HPD Officers Say They Must Reach Quota

POSTED: 8:40 pm HST November 26, 2008
UPDATED: 8:56 pm HST November 26, 2008

Many people said they think if they don't go more than 10 miles per hour over the speed limit police will not give them a ticket. But a KITV investigation has revealed new ticket quotas at the Honolulu Police Department have some officers writing speeding tickets to drivers going just a few miles per hour over the limit.

Since October, police officers in the traffic enforcement division told KITV they have been required to give four speeding tickets an hour. To keep up with that quota, some officers said they're ticketing motorists for driving only a few miles over the speed limit.

Kaneohe Marine Ray Zimmerman, just back from the Iraq War, knows about that first hand.

"It just didn't make sense. It was absurd," Zimmerman said.

He said he was driving his Saab toward town on the H-3 Freeway on Nov. 14 on his way to celebrate his 22nd birthday, with his wife and infant son, when a motorcycle officer gave him a ticket for going just seven miles over the speed limit.

The H-3 speed limit decreases from 60 to 55 and then to 45 miles an hour just before the onramps to the H-1 going downhill and that's where he said he was clocked going 52, in a 45 mile-per-hour zone.
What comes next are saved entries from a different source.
DFT results

We ran DFT-PBEsol on Zn2STe (P-4m2) (remark: without LO-TO splitting) and found that its highest optical phonon frequency at Γ is 266 1/cm.

We ran DFT-PBE on KCaWNbO6 (F-43m) and found that its ΔEf is -2.5 eV/atom.

We ran DFT-PBE on Zr2SnPtS8 (zirconium tin platinum sulfide) (C2/m) (+2.4% (100) biaxial strain) (remark: doubtful) and found that its direction-averaged hole mass mh (harmonic mean) is 0.943 m₀.

When TiCl2 (titanium chloride) (P-3m1) is calculated with optB88-vdW (remark: doubtful), the total magnetic moment per atom is 0.1 Bohr magnetons per atom.

When orthorhombic tridymite (SiO2) (C2221) (+1.5% uniaxial deformation along [100]) is calculated with PBE+D3(BJ), the ΔE vs. the undeformed cell is 0.233 meV per atom and the tension-positive uniaxial stress is 0.831 GPa.

We ran DFT-PBE on SrZrCo4As4 (strontium zirconium cobalt arsenide) (C2/m) (non-spin-polarized) and found that its density of states N(E) averaged over approximately EF ± 0.2 eV is 1.173 states/eV per atom.

We ran DFT-PBEsol on CdMg3S3Te (P3m1) (+2% biaxial strain in the (0001) plane) and found that its CBM effective mass is 0.20 m₀.

When wurtzite HgSe is calculated with PET-MAD-S 1.6 (machine-learned potential) (remark: without LO-TO splitting), the highest optical phonon frequency at Γ is 178 1/cm. As measured, HgSe (F-43m) has a highest zone-centre phonon of 132 cm⁻¹ (far-infrared reflectivity).

We ran r²SCAN+rVV10 on Mo4SSe7 (Cm) and found that its V/N is 20 Å³/atom.

We ran DFT-r2SCAN on Ga2AlNAs2 (I-4m2) and found that its direction-averaged hole mass mh (harmonic mean) is 0.154 m₀.

We ran DFT-PBE on the Ni-W compound NiW3 (Fm-3m) and found that its ΔEf is 0.3 eV/atom.

When LaScTa2O8 (lanthanum scandium tantalum oxide) (Cm) (+1% (001) biaxial strain) is calculated with DFT-PBEsol, the lattice constant a is 15.10 angstrom, the lattice parameter b is 3.935 angstrom, the lattice parameter c is 5.466 angstrom, the ρ_calc is 6.910 g/cm³, the avg. NN distance rNN is 1.986 angstrom and the shortest La–X distance (X in the first shell) is 2.404 angstrom.

We ran DFT (LDA) on SbFeO2F2 (C2/c) (+1% (100) biaxial strain) and found that its highest spin magnetic moment among all atomic sites is 4.113 Bohr magnetons.

We ran MACE-MPA-0 (machine-learned potential) on Al4PAs3 (Amm2) and found that its V/N is 23 Å³/atom.

We ran revPBE on In2GeSiO7 (Cm) and found that its CBM effective mass is 0.30 m₀.

We ran SevenNet-l3i5 (machine-learned potential) on Sc2GaAlO6 (scandium gallium aluminum oxide) (P-6m2) and found that its elastic tensor component C44 is 112.6 GPa, its isotropic Poisson ratio (VRH) is 0.301, its polycrystalline longitudinal sound velocity is 8.376 km/s, its transverse wave speed cT in a polycrystalline solid is 4.473 km/s and its θD from the mean sound velocity is 669.5 K.

When YInN2 (P3m1) is calculated with DFT-PBE (remark: without LO-TO splitting), the highest optical phonon frequency at Γ is 515 1/cm.

We ran MACE-MPA-0 (machine-learned potential) on BaSrZr2O6 (barium strontium zirconium oxide) (Amm2) and found that its lowest zone-centre optic mode frequency (negative when imaginary) is 66.13 1/cm.

We ran DFT-PBE on KBiHf2S6 (potassium bismuth hafnium sulfide) (P4/mmm) and found that its V/N is 25 Å³/atom.

When CaCo2Ga3 (Cmcm) is calculated with DFT-PBE, the highest spin magnetic moment among all atomic sites is 0.000 Bohr magnetons.

When Mg5ZnO6 (magnesium zinc oxide) (P-3m1) is calculated with DFT (LDA), the direction-averaged hole mass mh (harmonic mean) is 1.672 m₀.

We ran DFT-PBE on a sheet of CrSe2 (chromium selenide) (in-plane uniaxial ε = +4%, ⊥ shortest lattice translation, other dimensions kept constant) and found that its total magnetic moment per atom is 0.7 Bohr magnetons per atom.

When TeSe2 (P43212) is calculated with revTPSS, the calculated band-gap energy is 0.6 eV.

We ran DFT-PBE on rocksalt TiC (Fm-3m) and found that its density of states N(E) averaged over approximately EF ± 0.2 eV is 0.149 states/eV per atom, its shear modulus (VRH average) is 181.9 GPa, its Young's modulus (Voigt–Reuss–Hill average) is 439.7 GPa, its elastic tensor component C11 is 520.2 GPa, its elastic tensor component C12 is 117.5 GPa and its elastic tensor component C44 is 169.9 GPa. Experiment gives TiC (Fm-3m) a shear modulus of 186 GPa (face centered cubic), a Young's modulus of 450 GPa (refractory fibre), a C11 of 513 GPa (halite, single crystal), a C12 of 113 GPa and a C44 of 177 GPa (single crystal).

"I have perfect control of this car. I don't feel like I'm about to kill a person and I have my 7-month-old son and wife in this car," Zimmerman said.

He said he will challenge the ticket in court, fearful it will raise his insurance rates.

"The people who are getting the citations aren't happy about it. So, they're going to look at ways to say that well, 'I'm getting the citation because of this...' The bottom line is: if you violate the law, you stand a chance of getting cited," said Maj. Frank Fujii, with the HPD.

HPD's spokesman said the department made traffic enforcement a priority this year to improve roadway safety.

So far, there have been 41 traffic fatalities on Oahu in 2008 which is far fewer than last year at the same time when there were 67 deaths. It was half as many traffic fatalities compared to 2006 when the number stood at 82.

"If enforcement is going to be something that keeps the roadways safe, I think everybody benefits," Fujii said.

But lawyers said judges will likely throw the tickets out of court wasting the time of drivers, police, judges and their staffs.